> _The problem_
Look below for the line that contains "Harmonic-mean hole mass (m_e) | r2SCAN gives 0.44, PBEsol+U", then copy it and each following line exactly, through and including the line that contains "At 0 K, HSE06".

== Segment start ==

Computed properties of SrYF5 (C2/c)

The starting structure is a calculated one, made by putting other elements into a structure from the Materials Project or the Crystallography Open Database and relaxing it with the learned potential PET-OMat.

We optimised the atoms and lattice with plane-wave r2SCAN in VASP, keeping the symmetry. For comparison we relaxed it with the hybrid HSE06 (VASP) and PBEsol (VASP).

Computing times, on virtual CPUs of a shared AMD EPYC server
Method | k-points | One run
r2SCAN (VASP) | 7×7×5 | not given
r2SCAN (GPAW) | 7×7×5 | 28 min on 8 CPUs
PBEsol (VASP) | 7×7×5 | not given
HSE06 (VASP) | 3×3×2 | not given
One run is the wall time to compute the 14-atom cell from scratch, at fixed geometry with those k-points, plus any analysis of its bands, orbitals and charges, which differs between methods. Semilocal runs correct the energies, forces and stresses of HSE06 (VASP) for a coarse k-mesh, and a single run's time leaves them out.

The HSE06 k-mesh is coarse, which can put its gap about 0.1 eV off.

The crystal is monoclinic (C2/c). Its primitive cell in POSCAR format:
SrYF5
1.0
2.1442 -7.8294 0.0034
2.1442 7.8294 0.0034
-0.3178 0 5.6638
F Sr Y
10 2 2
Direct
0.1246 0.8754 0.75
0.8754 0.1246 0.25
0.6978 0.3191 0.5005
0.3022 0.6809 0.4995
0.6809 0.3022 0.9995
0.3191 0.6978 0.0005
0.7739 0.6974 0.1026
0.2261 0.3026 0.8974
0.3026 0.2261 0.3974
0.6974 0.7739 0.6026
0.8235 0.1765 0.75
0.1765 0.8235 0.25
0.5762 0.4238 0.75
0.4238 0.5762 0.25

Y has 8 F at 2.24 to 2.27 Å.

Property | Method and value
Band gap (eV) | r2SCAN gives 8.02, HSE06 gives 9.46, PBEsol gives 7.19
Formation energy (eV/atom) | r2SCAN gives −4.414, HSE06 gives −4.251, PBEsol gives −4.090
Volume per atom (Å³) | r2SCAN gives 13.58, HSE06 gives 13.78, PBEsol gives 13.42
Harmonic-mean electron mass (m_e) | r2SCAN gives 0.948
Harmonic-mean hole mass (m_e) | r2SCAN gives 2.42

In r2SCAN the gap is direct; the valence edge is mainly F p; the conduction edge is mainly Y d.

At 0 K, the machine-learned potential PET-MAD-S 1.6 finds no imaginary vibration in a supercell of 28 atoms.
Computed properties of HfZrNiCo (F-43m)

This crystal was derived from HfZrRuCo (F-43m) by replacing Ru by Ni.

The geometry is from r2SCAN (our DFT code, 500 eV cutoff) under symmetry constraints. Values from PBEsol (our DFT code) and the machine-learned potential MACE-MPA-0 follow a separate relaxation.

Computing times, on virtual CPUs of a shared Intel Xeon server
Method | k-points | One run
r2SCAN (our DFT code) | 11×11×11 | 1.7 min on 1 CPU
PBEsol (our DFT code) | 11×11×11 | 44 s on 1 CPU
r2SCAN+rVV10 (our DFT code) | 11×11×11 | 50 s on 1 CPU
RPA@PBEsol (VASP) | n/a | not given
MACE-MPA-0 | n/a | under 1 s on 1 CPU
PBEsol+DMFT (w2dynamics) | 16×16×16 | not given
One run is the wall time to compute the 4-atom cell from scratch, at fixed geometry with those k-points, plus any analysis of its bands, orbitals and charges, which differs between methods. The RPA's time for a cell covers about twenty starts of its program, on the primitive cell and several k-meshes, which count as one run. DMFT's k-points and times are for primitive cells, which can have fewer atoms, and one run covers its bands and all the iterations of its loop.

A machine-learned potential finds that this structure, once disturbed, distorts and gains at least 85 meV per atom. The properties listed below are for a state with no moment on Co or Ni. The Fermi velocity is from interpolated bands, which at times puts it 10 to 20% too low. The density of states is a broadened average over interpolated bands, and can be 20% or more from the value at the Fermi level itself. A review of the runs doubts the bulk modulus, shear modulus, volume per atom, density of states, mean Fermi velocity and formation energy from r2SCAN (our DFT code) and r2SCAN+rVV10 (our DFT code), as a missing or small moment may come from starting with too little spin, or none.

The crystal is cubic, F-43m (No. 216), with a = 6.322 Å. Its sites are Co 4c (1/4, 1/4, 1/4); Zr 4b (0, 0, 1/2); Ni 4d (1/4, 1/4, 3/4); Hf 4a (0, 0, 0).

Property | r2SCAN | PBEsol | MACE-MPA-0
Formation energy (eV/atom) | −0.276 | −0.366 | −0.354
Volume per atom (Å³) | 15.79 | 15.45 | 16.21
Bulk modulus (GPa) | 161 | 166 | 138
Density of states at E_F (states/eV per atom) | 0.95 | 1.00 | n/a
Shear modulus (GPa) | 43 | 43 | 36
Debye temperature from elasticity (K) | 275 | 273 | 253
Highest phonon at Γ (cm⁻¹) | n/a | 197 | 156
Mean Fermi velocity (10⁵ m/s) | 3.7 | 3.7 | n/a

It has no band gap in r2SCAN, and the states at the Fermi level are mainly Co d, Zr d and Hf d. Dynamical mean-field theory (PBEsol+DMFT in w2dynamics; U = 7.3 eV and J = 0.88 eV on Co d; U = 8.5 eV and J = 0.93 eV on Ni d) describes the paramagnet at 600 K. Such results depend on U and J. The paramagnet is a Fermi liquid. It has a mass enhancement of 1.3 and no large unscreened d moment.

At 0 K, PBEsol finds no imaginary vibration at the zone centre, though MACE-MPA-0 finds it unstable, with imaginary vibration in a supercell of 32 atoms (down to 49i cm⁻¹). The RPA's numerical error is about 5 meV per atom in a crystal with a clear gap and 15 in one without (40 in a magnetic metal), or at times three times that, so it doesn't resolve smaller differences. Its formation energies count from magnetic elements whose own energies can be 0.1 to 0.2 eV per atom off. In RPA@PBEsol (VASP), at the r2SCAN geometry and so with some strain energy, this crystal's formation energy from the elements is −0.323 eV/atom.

== Segment end ==
== Segment start ==

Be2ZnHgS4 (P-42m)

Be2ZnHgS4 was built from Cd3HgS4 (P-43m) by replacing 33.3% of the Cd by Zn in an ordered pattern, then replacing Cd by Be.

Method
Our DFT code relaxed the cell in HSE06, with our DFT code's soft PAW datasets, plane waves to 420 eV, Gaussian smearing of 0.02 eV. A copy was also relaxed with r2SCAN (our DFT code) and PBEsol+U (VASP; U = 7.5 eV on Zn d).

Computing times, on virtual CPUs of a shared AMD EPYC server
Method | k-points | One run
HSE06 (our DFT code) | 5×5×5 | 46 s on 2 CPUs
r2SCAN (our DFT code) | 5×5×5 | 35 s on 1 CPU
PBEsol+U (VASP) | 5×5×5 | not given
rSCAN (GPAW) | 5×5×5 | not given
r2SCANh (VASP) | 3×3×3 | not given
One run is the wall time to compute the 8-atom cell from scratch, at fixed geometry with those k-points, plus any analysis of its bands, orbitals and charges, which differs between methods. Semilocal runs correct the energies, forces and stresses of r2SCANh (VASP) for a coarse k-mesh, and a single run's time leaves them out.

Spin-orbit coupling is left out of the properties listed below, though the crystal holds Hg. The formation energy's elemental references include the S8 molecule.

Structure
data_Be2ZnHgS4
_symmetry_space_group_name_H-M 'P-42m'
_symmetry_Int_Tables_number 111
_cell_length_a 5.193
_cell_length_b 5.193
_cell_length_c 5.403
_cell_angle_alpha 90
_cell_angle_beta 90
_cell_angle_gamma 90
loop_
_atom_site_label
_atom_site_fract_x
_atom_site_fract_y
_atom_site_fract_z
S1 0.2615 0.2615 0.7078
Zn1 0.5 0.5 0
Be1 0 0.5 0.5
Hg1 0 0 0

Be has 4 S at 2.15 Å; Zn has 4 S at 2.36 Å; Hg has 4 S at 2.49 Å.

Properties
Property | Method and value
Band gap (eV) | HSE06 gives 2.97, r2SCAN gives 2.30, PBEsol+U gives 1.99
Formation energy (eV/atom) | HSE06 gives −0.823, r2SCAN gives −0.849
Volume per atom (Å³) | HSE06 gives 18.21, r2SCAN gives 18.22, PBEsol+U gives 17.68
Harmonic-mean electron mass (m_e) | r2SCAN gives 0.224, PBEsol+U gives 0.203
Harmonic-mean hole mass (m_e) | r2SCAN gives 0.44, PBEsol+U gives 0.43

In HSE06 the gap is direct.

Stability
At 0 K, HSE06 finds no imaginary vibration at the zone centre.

== Segment end ==

> _Task solution_
Harmonic-mean hole mass (m_e) | r2SCAN gives 0.44, PBEsol+U gives 0.43

In HSE06 the gap is direct.

Stability
At 0 K, HSE06 finds no imaginary vibration at the zone centre.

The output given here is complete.